A cut can range from (1) very treacherous "rip"
water running right in the cut, often full of fish, or (2) it can
be a more complacent cut that doesn't exactly rip but which
scoops out depressions or "holes" that hold
fish just inside and just outside of the cut, or (3) a a really
good cut can form both rips and holes.
That's it! Points, bowls, bars and
troughs are the only four primary sand structures on a beach.
Other sand structures are secondary and cannot exist without the
presence of a point, bowl, bar or trough. These secondary sand
structures include the tips, pockets, cuts, rips, slopes and
holes that we mentioned.
The coolest patterns form. The
coolest thing is to consciously make note of the exact kinds of
primary/secondary structure where you hit fish. Why? Because you
can then usually move down the beach and continue to hit fish in
the exact identical types of structures for many miles. That is,
if you bang fish on the right hand tip of a bar, the fish will
pretty much be hitting on the right hand tips of all bars down
the beach. That is, if you take fish dead center in a bowl, or in
the left pocket of a point, then you can move along to the dead
centers of other bowls, or the left hand pockets of other points
- and expect to catch fish in these exact same areas. Often, this
becomes a pattern, which may last for a night, a few nights, a
week, or even form an extended pattern for an entire season. I
can fondly recall one beach where the fish were all in the bowls
one fall, and all on the points the next fall. You need to find
out what the fish are doing, exactly what structures they are
doing it on, and focus your efforts to be doing your thing in the
same spots that the fish are doing their thing.
It's reading the beach made easy!
A lot of times people make a big issue about "reading the
beach". But it is easy if you just focus on finding these
four primary structures - points, bowls, troughs and bars - and
then target the secondary "spots on the spots".
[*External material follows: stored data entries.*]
Approximate values from a learned model for known or invented materials (not simulated directly)

| compound | space group | system | theory | remark | result |
|---|---|---|---|---|---|
| Zn | P6/mmm, No. 191 | isolated Sr impurity | ML-r²SCAN | - | heat of solution from its element 0.57 eV |
| PaOF3 | Cmcm, No. 63 | oxygen self-interstitial | ML-HSE | further charges may be stable | transition level above valence band (+1/0) 1.56 eV |
| LiYZrS4 | Imma, No. 74 | - | ML-r²SCAN | - | hole mass 0.97 m_e |
| AgGaTeS | I222, No. 23 | - | ML-r²SCAN | - | electron effective mass 0.143 electron masses |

You can dissect the layout of any sand beach
into these four well-defined structures. Then you can
methodically fish them, thereby identifying which structures the
fish are currently using and equally important, discover which
structures the fish are NOT currently using. If you do so, you
can confidently eliminate unproductive types of spots for the
moment, and you can consistently put yourself in the company of
gamefish all up and down "any beach" where gamesters
are using these four primary structures - and especially the
secondary "spots on the spots" to put on the fall feed
Especially if you are new to the surf, welcome, and I hope you
will gain some elementary knowledge of sand beaches from this
post. Hope it helps you find many large surf fish over the next
few weeks and over the following seasons!